No point in shooting film for it to end up looking just like digital, right?
Amen. A bunch of people smarter than us did extensive testing and came up with a recommended exposure profile. We don't have to follow their rules and sometimes it can be interesting to do our own thing, but let's not blame the film when it fails.What is wrong with shooting box speed? I have done that for over sixty years, adjusting for filter and or when I used Zone System metering.
a few minutes with PS
The singer is back-lit,
No amount of film development and compensation will correct this fully. Better to expose correctly
Absolutely and, to be fair, the above is true for most photography IMHO.
I loathe the mantra
"shoot at box speed/shoot at half box speed/expose that Foma 400 at 66 ISO"

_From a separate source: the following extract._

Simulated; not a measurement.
{"material": "Pt on 4H-SiC(000-1)", "family": "contacts to silicon carbide", "design": {"semiconductor": "4H-SiC", "face": "(000-1)", "contact": "Pt"}, "name": "Pt on 4H-SiC(000-1)", "semiconductor": "4H-SiC", "semiconductor_face": "(000-1)", "contact": "Pt", "contact_structure": "fcc", "contact_space_group": "Fm-3m", "spin": "none, so any magnetic order is left out", "terminating_element": null, "segregated_element": null, "method": "Periodic cells of alternating semiconductor and contact, each with two interfaces and its own orientation of the contact, which takes the strain. The learned potential PET-MAD chose each cell's endings and arrangement. Our DFT code then relaxed all but the semiconductor's middle in r²SCAN (PAW, 480 eV). A barrier joins r²SCAN's Fermi level to the bulk's HSE06 band edges through the electrostatic potential in that middle, with spin–orbit coupling in the valence edge. It is the named face's, and the interface energy is the mean of that face's and the opposite one's. The interface energy is against the bulk semiconductor and the strained contact, whose strain energy is the learned potential's, at the chemical potentials given, and against the pure element for any added atoms. A relaxation has settled once its forces are under 0.12 eV/Å and the next step promises under 0.03 eV, or once they are under 0.35 eV/Å and two steps have gained under 0.03 eV.", "check_against_measurements": {"summary": "This method failed its comparison with measurements on such contacts. Against 8 published barriers of cleanly laid or reacted contacts on bare 6H-SiC, it was 0.39 eV off (root mean square), and 0.18 eV too high on average. Seven more, on oxygen-covered 3C-SiC, were 0.71 eV too low. Over all 15, the difference between two contacts was 0.51 eV off, which is worse than the 0.41 eV of predicting none, and had the right sign in only 12 of 23 pairs that differ by 0.2 eV or more. Most compounds, and interface energies, are unchecked. The calculated gaps are 0.11 to 0.14 eV under the measured ones in Hara's thesis (Kyoto University). So these values are this method's, and aren't known to be a real contact's.", "properties": {}}, "notes": ["on this polar face the barrier is rough, as the potential's slope in the semiconductor's middle is followed in a straight line to the face", "every interface is clean and at 0 K; the search lets the outer 3 to 4 Å of each crystal mix, which for a reactive metal can take up most or all of the contact, as that may be only 11 Å thick", "the search is short and can miss the lowest arrangement, and the barriers have no image lowering or band bending", "the k-mesh is shifted to leave out the zone's centre, so states at a band's very edge aren't sampled; a negative barrier means that the Fermi level lies in the band, and its size is rough", "VASP supplied the band edges' small steps from the k-mesh to the true extrema, and the spin–orbit shift", "the search could add or remove outer atoms, so the element that meets the contact needn't be the one that usually ends this face"], "caution": "Some of these results are doubtful; see the notes after them.", "electron_barrier_eV": 0.85, "hole_barrier_eV": 2.28, "hse06_band_gap_eV": 3.14, "interface_energy_J_per_m2": -1.74, "values_are": "means over the cells", "cells_without_a_result": 0, "barrier_standard_error_eV": 0.27, "barrier_standard_error_is": "from the 0.27 eV by which such a contact's cells usually scatter", "chemical_potentials_against_the_elements_eV": {"Si": -0.36, "C": -0.36, "Pt": 0.0}, "cells": [{"contact_face": "(111)", "contact_strains_percent": [-4.4, -4.4], "area_angstrom2": 24.6, "formula": "C27Pt21Si33", "electron_barrier_eV": 0.85, "hole_barrier_eV": 2.28, "interface_energy_J_per_m2": -1.74, "rough_electron_barrier_at_the_opposite_face_eV": 1.98, "k_mesh": [6, 6, 1], "largest_force_eV_per_angstrom": 0.074, "relaxation_settled": true, "thickest_mixed_layer_angstrom": 3.1, "contact_atoms": 21, "contact_atoms_over_3.6_angstrom_from_the_semiconductors": 4, "structure_from_the_learned_potential": {"lattice_angstrom": [[4.614, 2.664, 0.0], [-4.614, 2.664, 0.0], [-2.311, -0.402, 39.278]], "species": ["Si", "Pt", "Pt", "Pt", "Si", "Pt", "Pt", "Pt", "Si", "Si", "Si", "C", "C", "C", "Si", "Si", "Si", "C", "C", "C", "Si", "Si", "Si", "C", "C", "C", "Si", "Si", "Si", "C", "C", "C", "Si", "Si", "Si", "C", "C", "C", "Si", "Si", "Si", "C", "C", "C", "Si", "Si", "Si", "C", "C", "C", "Si", "Si", "Si", "C", "C", "C", "Si", "Si", "Si", "C", "C", "C", "Si", "Si", "Si", "Pt", "Pt", "Pt", "Si", "Pt", "Pt", "Pt", "Pt", "Pt", "Pt", "Pt", "Pt", "Pt", "Pt", "Pt", "Pt"], "cartesian_positions_angstrom": [[-3.077, 3.563, -15.84], [-0.436, 2.022, -15.182], [3.487, 2.043, -15.188], [1.544, 3.962, -15.181], [-0.002, 3.557, -13.273], [-0.0, 0.511, -12.716], [1.975, 2.414, -12.715], [-1.978, 2.416, -12.712], [0.012, 0.044, -10.418], [1.571, 2.639, -10.417], [-1.575, 2.654, -10.416], [0.002, 3.555, -9.837], [3.078, 3.554, -9.738], [-3.074, 3.554, -9.715], [-0.0, 3.556, -7.912], [3.076, 3.556, -7.868], [-3.076, 3.556, -7.855], [-0.002, 1.788, -7.247], [1.53, 4.438, -7.247], [-1.53, 4.441, -7.247], [-0.001, 1.784, -5.356], [1.534, 4.439, -5.356], [-1.533, 4.441, -5.356], [1.538, 0.89, -4.722], [-1.538, 0.89, -4.72], [-0.0, 3.554, -4.714], [1.538, 0.888, -2.832], [-1.538, 0.888, -2.832], [0.0, 3.552, -2.832], [-1.538, 2.664, -2.209], [0.0, 0.0, -2.209], [1.538, 2.664, -2.209], [-1.538, 2.664, -0.315], [0.0, 0.0, -0.315], [1.538, 2.664, -0.315], [1.538, 0.888, 0.315], [-1.538, 0.888, 0.315], [0.0, 3.552, 0.315], [1.538, 0.888, 2.203], [-1.538, 0.888, 2.203], [0.0, 3.552, 2.203], [0.0, 1.776, 2.826], [1.538, 4.44, 2.826], [-1.538, 4.44, 2.826], [0.0, 1.776, 4.718], [1.538, 4.44, 4.718], [-1.538, 4.439, 4.717], [1.538, 0.888, 5.355], [-1.538, 0.886, 5.354], [0.0, 3.551, 5.355], [-0.002, 3.549, 7.234], [-3.076, 3.549, 7.234], [-1.539, 0.884, 7.233], [1.534, 2.662, 7.871], [-4.613, 2.662, 7.871], [-1.539, 2.657, 7.871], [-1.538, 2.656, 9.754], [-4.609, 2.663, 9.754], [1.534, 2.662, 9.754], [-1.538, 0.884, 10.393], [0.0, 3.547, 10.394], [-3.076, 3.548, 10.394], [-0.317, 3.732, 12.24], [-2.757, 3.732, 12.24], [3.072, 3.184, 12.242], [-4.29, 2.839, 13.783], [1.216, 2.848, 13.793], [-1.546, 2.29, 13.79], [3.077, 1.781, 14.896], [0.019, 1.788, 16.352], [0.048, 4.458, 16.6], [2.303, 3.143, 16.611], [-2.298, 3.089, 16.611], [-3.04, 1.858, 19.078], [-0.729, 0.531, 18.998], [-0.728, 3.181, 19.042], [1.581, 1.85, 19.049], [0.016, 4.474, 21.516], [2.3, 3.148, 21.516], [-2.298, 3.153, 21.58], [0.012, 1.83, 21.488]]}, "structure_relaxed_in_r2scan": {"lattice_angstrom": [[4.614, 2.664, 0.0], [-4.614, 2.664, 0.0], [-2.384, -0.446, 39.293]], "species": ["Si", "Pt", "Pt", "Pt", "Si", "Pt", "Pt", "Pt", "Si", "Si", "Si", "C", "C", "C", "Si", "Si", "Si", "C", "C", "C", "Si", "Si", "Si", "C", "C", "C", "Si", "Si", "Si", "C", "C", "C", "Si", "Si", "Si", "C", "C", "C", "Si", "Si", "Si", "C", "C", "C", "Si", "Si", "Si", "C", "C", "C", "Si", "Si", "Si", "C", "C", "C", "Si", "Si", "Si", "C", "C", "C", "Si", "Si", "Si", "Pt", "Pt", "Pt", "Si", "Pt", "Pt", "Pt", "Pt", "Pt", "Pt", "Pt", "Pt", "Pt", "Pt", "Pt", "Pt"], "cartesian_positions_angstrom": [[-3.113, 3.532, -15.765], [-0.455, 1.988, -15.154], [3.488, 2.002, -15.191], [1.538, 3.924, -15.172], [-0.001, 3.562, -13.242], [0.003, 0.501, -12.699], [1.969, 2.421, -12.709], [-1.982, 2.436, -12.709], [0.01, 0.038, -10.407], [1.566, 2.638, -10.411], [-1.574, 2.656, -10.408], [0.0, 3.552, -9.834], [3.076, 3.554, -9.741], [-3.076, 3.553, -9.71], [-0.0, 3.552, -7.906], [3.075, 3.553, -7.863], [-3.076, 3.553, -7.851], [-0.002, 1.784, -7.243], [1.532, 4.435, -7.243], [-1.53, 4.438, -7.243], [-0.001, 1.781, -5.353], [1.534, 4.436, -5.353], [-1.533, 4.439, -5.353], [1.538, 0.888, -4.72], [-1.538, 0.888, -4.717], [-0.0, 3.552, -4.711], [1.538, 0.888, -2.832], [-1.538, 0.888, -2.832], [0.0, 3.552, -2.832], [-1.538, 2.664, -2.209], [0.0, 0.0, -2.209], [1.538, 2.664, -2.209], [-1.538, 2.664, -0.315], [0.0, 0.0, -0.315], [1.538, 2.664, -0.315], [1.538, 0.888, 0.315], [-1.538, 0.888, 0.315], [0.0, 3.552, 0.315], [1.538, 0.888, 2.203], [-1.538, 0.888, 2.203], [0.0, 3.552, 2.203], [0.0, 1.776, 2.826], [1.538, 4.44, 2.826], [-1.538, 4.44, 2.826], [-0.0, 1.78, 4.716], [1.538, 4.443, 4.716], [-1.538, 4.443, 4.715], [1.538, 0.892, 5.352], [-1.538, 0.892, 5.352], [-0.0, 3.556, 5.352], [-0.002, 3.559, 7.234], [-3.076, 3.56, 7.234], [-1.539, 0.895, 7.234], [1.535, 2.673, 7.865], [-4.612, 2.673, 7.863], [-1.539, 2.67, 7.864], [-1.54, 2.671, 9.753], [-4.612, 2.677, 9.751], [1.533, 2.678, 9.754], [-1.539, 0.898, 10.386], [-0.004, 3.565, 10.386], [-3.076, 3.564, 10.39], [-0.319, 3.754, 12.235], [-2.771, 3.753, 12.24], [3.08, 3.198, 12.236], [-4.307, 2.856, 13.798], [1.228, 2.868, 13.768], [-1.554, 2.332, 13.764], [3.068, 1.796, 14.899], [-0.072, 1.761, 16.402], [-0.034, 4.436, 16.656], [2.205, 3.115, 16.614], [-2.373, 3.071, 16.593], [-2.633, 1.788, 19.115], [-0.325, 0.462, 19.082], [-0.32, 3.098, 19.046], [1.995, 1.779, 19.107], [-0.27, 4.471, 21.536], [2.03, 3.138, 21.574], [-2.579, 3.136, 21.61], [-0.262, 1.825, 21.578]]}}], "notes_on_the_results": {"notes": ["the chemical potentials given are in the middle of the range that the two crystals allow; the search could add or remove atoms at those, as if from a reservoir, and the interface energy includes what that gained; had the two crystals been their only source, with pure elements left over, the same cells would give about −1.0 J/m², or less if those elements reacted in turn", "in its cell the two crystals have mixed, so the interface isn't abrupt: the barrier there is that of the mixed layer found, and not of the contact's own crystal and face, and the interface energy includes the heat of that reaction, as far as this thin cell and short search let it go", "in cell 1 the thin contact has sheared, changed its structure or lost its order, as most atoms in its middle have left its crystal's sites, and the interface energy includes what that gained"]}, "run_times": ["structure search with the learned potential PET-MAD, 7 runs (81 to 215 atoms): 496 to 963 s each on 16 vCPUs (AMD EPYC, Intel Xeon).", "r²SCAN relaxation in our DFT code (81 atoms): 118 s on 16 vCPUs (AMD EPYC).", "r²SCAN single point in our DFT code (81 atoms): 263 s on 16 vCPUs (AMD EPYC)."]}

taken in isolation it means close to nothing. It does more harm than good especially with beginners, who then might end up believing that exposing is just a matter of tweaking the ISO speed, and end up never learning to understand the light in the scene.
A correctly metered scene on a camera set at box speed can result in a better negative than the one obtained by blindly "setting ISO at 1/16th box speed" and then metering like a$$.
A member @Agulliver has plenty of experience shooting in small jazz clubs, etc, under difficult lighting. I hope he doesn't mind me suggesting you could ask him for some advice.